Victor Gimenez Aliaga
Areas of Interest:
Political and legal anthropology; activism and social movements; anthropology of ethics; economic anthropology; public space and the city; the political imagination; neoliberalism and globalization; digital media and infrastructures; Spain and Catalonia.
I am an Anthropology Ph.D. student at Rice University. Originally from Valencia, Spain, I hold Spanish degrees (Licenciatura) in Law, Humanities, and Anthropology. After graduating in Law at Universidad Cardenal Herrera–CEU (Valencia) in 2001, I worked as a lawyer for three years at the firm Uría Menéndez. In 2005 I was selected by ICEX (the Spanish Institute for Foreign Trade) for its international training program, as a part of which I received a Master’s degree in International Business Administration and spent the next two years working as a market analyst in New York. Upon returning to Spain, I graduated from University of Valencia with a Master’s degree in Cooperation for Development (2009) and with a degree in Humanities (2011), which included academic exchanges at Universidad San Francisco de Quito (Ecuador) and Universitat Pompeu Fabra (Barcelona). My Master’s thesis comparatively examined the policies of support of cooperativism in Latin America and Spain. After moving to Barcelona in 2010, I graduated in Social and Cultural Anthropology at Universitat Autònoma de Barcelona in 2012 and was subsequently awarded a Fulbright grant to conduct graduate studies in Anthropology in the United States.
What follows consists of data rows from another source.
KTaO$_3$/KNb$_{0.25}$Sb$_{0.75}$O$_3$ heterojunction, (001) orientation, at the in-plane lattice constant of NdScO$_3$ by an ML model of a dielectric-dependent hybrid + spin-orbit coupling (remark: this method failed a lab check) => electron barrier from the first layer into the second -1.09 eV
monolayer BiOBr contacted by NiAl(110) by ML-r2SCAN+rVV10 with HSE06 band edges (remark: this method failed a lab check) => electron barrier -0.13 eV
OsRu on amorphous Al2O3 by ML-DFT-r2SCAN (remark: a learned potential made the glass) => unrelaxed work of separation 1.67 J/m²
KBa6Ca2 in P2/c, (120) surface by ML-DFT-r2SCAN => work function 2.37 eV
monoclinic CsGa$_4$Ge$_2$PtTe$_5$ in No. 14, (120) surface plane by ML-r2SCAN+rVV10 => surface energy 0.47 J/m2
rhombohedral Al$_3$Co$_5$Ti$_2$ in No. 166 by ML-DFT-r2SCAN => plasma frequency 2.47 eV
orthorhombic As$_3$LaO$_9$ in No. 20, (041) surface plane, from the bulk band edges by ML-DFT-HSE06 => ionization potential 9.10 eV
TaNi$_2$(001) grown on BiOF(001) by ML-r2SCAN+rVV10 (remark: this method failed a lab check) => work of separation 1.01 J/m²
BaBiO2(NO3) in Cm by ML-DFT-r2SCAN (remark: without LO-TO splitting) => highest zone-center phonon 1448 cm-1
monoclinic Ag$_8$Pd$_9$Sr$_4$ in No. 12, (001) surface plane by an ML model of the study of adsorption in HSE06 (starting from r2SCAN's structures) => adsorption energy of Cl by HSE06 -1.85 eV
BaHf0.5Ge0.5O3/LaAlO3 on KVO3(001) by an ML model of a dielectric-dependent hybrid + spin-orbit coupling (remark: this method failed a lab check) => hole barrier from the first layer into the second -0.32 eV
orthorhombic Al$_{10}$Au$_6$Be$_5$Cu$_3$Pr$_6$ in No. 36 by ML-DFT-r2SCAN => resistivity at 300 K 47 μΩ cm
NiO2F2 in P-1 by ML-DFT-HSE06 => predicted band gap 3.28 eV
tetragonal Ga$_5$PdY in No. 123 by ML-r2SCAN, quasi-harmonic to first order => mean linear thermal expansion at 300 K by r2SCAN 16.5 10⁻⁶/K
Ag(111) on a BaF$_2$(111) substrate by ML-r2SCAN+rVV10 with HSE06 band edges => electron barrier 3.62 eV
glassy Si$_{0.67}$B$_{0.25}$Y$_{0.08}$O$_x$N$_y$ (N/(N+O) = 0.5) by ML-DFT-r2SCAN (remark: a learned potential made the glass) => static dielectric constant 6.79
Ba$_{0.5}$Pb$_{0.5}$ZrO$_3$/LaAl$_{0.75}$Sc$_{0.25}$O$_3$ heterojunction, (001) orientation, at the in-plane lattice constant of LSAT by an ML model of a dielectric-dependent hybrid + spin-orbit coupling (remark: this method failed a lab check) => electron barrier from the first layer into the second 1.44 eV
CuMgO₄Zr in Imma by ML-DFT-r2SCAN => electron effective mass 4.3 m_e
cubic HfO$_2$(110)/Ta$_3$N$_5$(110) by ML-r2SCAN+rVV10 with HSE06 band edges => valence offset (film less substrate) -1.66 eV
InGaAs (50% In)/In$_{0.625}$Ga$_{0.375}$As$_{0.5}$P$_{0.5}$ heterojunction, (001) orientation, at the in-plane lattice constant of InP by ML-HSE06 + spin-orbit coupling (remark: this method failed a lab check) => hole barrier from the first layer into the second 0.16 eV
monoclinic GeSe$_6$Sn$_2$ in No. 15 by ML-DFT-HSE06 => predicted band gap 1.76 eV
tetragonal Mn$_4$Mo$_3$Pd in No. 123 by ML-DFT-r2SCAN => shear modulus 69 GPa
tetragonal Cu$_6$NbTe$_8$V in No. 111, Al-for-Nb substitution, growth conditions giving the lowest defect formation energy by ML-r2SCAN+rVV10 with HSE06 band edges (remark: further charges may be stable) => formation energy with Fermi level in mid gap 0.45 eV
tetragonal InNa$_{15}$Rb$_2$Te$_9$ in No. 88, (110) surface plane, from the bulk band edges by ML-DFT-HSE06 => ionization potential 3.83 eV
tetragonal Ga$_2$NiYZn in No. 119 by ML-DFT-r2SCAN => predicted band gap 0.00 eV
AlGaN (18.75% Al)/In$_{0.0625}$Al$_{0.875}$Ga$_{0.0625}$N heterojunction, (0001) orientation, at the in-plane lattice constant of GaN by ML-HSE06 + spin-orbit coupling (remark: this method failed a lab check) => electron barrier from the first layer into the second 0.68 eV
rhombohedral AsNa$_2$O$_6$Sb in No. 148 by ML-DFT-r2SCAN => shear modulus 54 GPa
InP(110)/MoO$_3$(100) by ML-r2SCAN+rVV10 with HSE06 band edges => valence offset (film less substrate) 2.53 eV
tetragonal Cs$_2$I$_4$Sr in No. 139 by ML-r2SCAN+rVV10 => electron effective mass 0.41 m_e
FeCu4IrP in P4/mmm by ML-DFT-r2SCAN => predicted band gap 0.00 eV
monoclinic AgBiS$_2$ in No. 15 by ML-r2SCAN+rVV10 => predicted band gap 1.14 eV
orthorhombic O$_5$P$_2$ in No. 43, (100) surface plane, from the bulk band edges by ML-DFT-HSE06 => ionization potential 11.72 eV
At the ML-r²SCAN+rVV10 with HSE06 band edges level, cubic Ag₂MoO₄(111) with an orthorhombic CaCl₂(100) overlayer shows a valence offset (film less substrate) of -1.37 eV. At the ML-r²SCAN+rVV10 with HSE06 band edges level, I-42d CdSnAs2(101) on Fm-3m SnF3(110), fit 2 shows a valence offset (film less substrate) of 2.36 eV. At the ML-r²SCAN+rVV10 with HSE06 band edges level, orthorhombic BaZnOS(001) with a cubic Si(110) overlayer shows a valence offset (film less substrate) of 1.27 eV. At the ML-r²SCAN+rVV10 with HSE06 band edges level, monoclinic La₂SiO₅(010) with an orthorhombic CaCl₂(010) overlayer shows a valence offset (film less substrate) of -0.39 eV. At the ML-r²SCAN+rVV10 with HSE06 band edges level, I4/mmm Na2HgO2(110) on C2/m BaBiO3(111) shows a valence offset (film less substrate) of -1.47 eV. According to ML-r²SCAN+rVV10 with HSE06 band edges, triclinic Mg₂V₂O₇(001) with a hexagonal WSe₂(0001) overlayer has a valence offset (film less substrate) of 3.01 eV. According to ML-r²SCAN+rVV10 with HSE06 band edges, monoclinic ZrSe₃(101) with an orthorhombic HfGeTe₄(010) overlayer has a valence offset (film less substrate) of 0.49 eV. According to ML-r²SCAN+rVV10 with HSE06 band edges, tetragonal Sr₂TiO₄(001) with an orthorhombic NiFe₂O₄(100) [spinel (110)] overlayer has a valence offset (film less substrate) of 0.10 eV. At the ML-r²SCAN+rVV10 with HSE06 band edges level, cubic RaF₂(111) with a rhombohedral MgB₉N(0001) overlayer shows a valence offset (film less substrate) of 4.82 eV. At the ML-r²SCAN+rVV10 with HSE06 band edges level, tetragonal MgSiAs₂(110) with a cubic AlP(110) overlayer shows a valence offset (film less substrate) of -0.56 eV. According to ML-r²SCAN+rVV10 with HSE06 band edges, Ia-3d Y3Al5O12(110) on P63/mmc AgCoO2(0001), fit 2 has a valence offset (film less substrate) of -2.13 eV. According to ML-r²SCAN+rVV10 with HSE06 band edges, Pnma YScO3(100) on F-43m InAs(110), fit 2 has a valence offset (film less substrate) of -2.72 eV. At the ML-r²SCAN+rVV10 with HSE06 band edges level, cubic MgSe₂(100) with a hexagonal MoSe₂(0001) overlayer shows a valence offset (film less substrate) of 0.52 eV. According to ML-r²SCAN+rVV10 with HSE06 band edges, F-43m InP(110) on Fm-3m LiH(100) has a valence offset (film less substrate) of 1.05 eV. According to ML-r²SCAN+rVV10 with HSE06 band edges, rhombohedral B₆O(011̄2) with an orthorhombic MoO₃(100) overlayer has a valence offset (film less substrate) of -1.73 eV. At the ML-r²SCAN+rVV10 with HSE06 band edges level, Pa-3 ZnSe2(110) on Imma Zn2SnO4(010) [spinel (110)], fit 2 shows a valence offset (film less substrate) of 2.02 eV. According to ML-r²SCAN+rVV10 with HSE06 band edges, monoclinic HfZrO₄(001) [ferroelectric hafnia (100)] with an orthorhombic Si₂N₂O(110) overlayer has a valence offset (film less substrate) of 1.18 eV. At the ML-r²SCAN+rVV10 with HSE06 band edges level, Fm-3m Cs2PbCl6(111) on I4/mcm KN3(112) shows a valence offset (film less substrate) of -1.74 eV. According to ML-r²SCAN+rVV10 with HSE06 band edges, orthorhombic Ca₃VN₃(100) with a cubic SrF₂(110) overlayer has a valence offset (film less substrate) of -6.39 eV. At the ML-r²SCAN+rVV10 with HSE06 band edges level, cubic TiCoSb(110) with a tetragonal InGaP₂(112) [zincblende (110)] overlayer shows a valence offset (film less substrate) of -0.31 eV. At the ML-r²SCAN+rVV10 with HSE06 band edges level, orthorhombic K₂PtS₂(011) with a tetragonal AlInAs₂(112) [zincblende (110)] overlayer shows a valence offset (film less substrate) of -0.19 eV. At the ML-r²SCAN+rVV10 with HSE06 band edges level, tetragonal ZrSiO₄(100) with a cubic ScNiSb(110) overlayer shows a valence offset (film less substrate) of 4.85 eV. At the ML-r²SCAN+rVV10 with HSE06 band edges level, monoclinic ZrSe₃(001) with a hexagonal CdS(101̄0) overlayer shows a valence offset (film less substrate) of -0.40 eV. According to ML-r²SCAN+rVV10 with HSE06 band edges, trigonal CaZn₂As₂(101̄1) with a rhombohedral RbYS₂(0001) overlayer has a valence offset (film less substrate) of 0.34 eV. According to ML-r²SCAN+rVV10 with HSE06 band edges, P21/c TaON(100) on P21/m V2O5(001) has a valence offset (film less substrate) of 1.91 eV. According to ML-r²SCAN+rVV10 with HSE06 band edges, Immm LiC(011) on P63/mmc BN(0001) has a valence offset (film less substrate) of 0.51 eV. According to ML-r²SCAN+rVV10 with HSE06 band edges, rhombohedral CaCO₃(101̄4) with an orthorhombic LiC(011) overlayer has a valence offset (film less substrate) of 0.72 eV. At the ML-r²SCAN+rVV10 with HSE06 band edges level, tetragonal CuInS₂(110) with a trigonal PtS₂(0001) overlayer shows a valence offset (film less substrate) of -0.15 eV. According to ML-r²SCAN+rVV10 with HSE06 band edges, orthorhombic GeAsSe(001) with a tetragonal Ca₄P₂O(001) overlayer has a valence offset (film less substrate) of 1.33 eV. According to ML-r²SCAN+rVV10 with HSE06 band edges, Cmcm CaPtO3(110) on Fm-3m Mg2Si(110) has a valence offset (film less substrate) of -0.89 eV. At the ML-r²SCAN+rVV10 with HSE06 band edges level, hexagonal CuAlO₂(112̄0) with a tetragonal GeO₂(100) overlayer shows a valence offset (film less substrate) of -2.59 eV. At the ML-r²SCAN+rVV10 with HSE06 band edges level, InSe(0001) (P6₃/mmc) with a triclinic Fe₃Al₂Si₃(001) overlayer shows a valence offset (film less substrate) of 0.77 eV.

With the support of a Fulbright grant, I joined Rice Anthropology in the Fall of 2013. In my current dissertation research, I am interested in the changes emerging in Spanish political culture since the 15M (or Indignados) movement in 2011 and the new horizons of possibility it opened. Specifically, while doing ethnographic research in Barcelona, I investigate the complex constellation of movements and initiatives that question and attempt to reinvent at the city scale what “the political” and “real democracy” are, both through self-organized, grassroots projects and practices—like the reappropriation of public spaces and the experimentation with cooperative and participative forms of organization and sociality—and through institutional politics.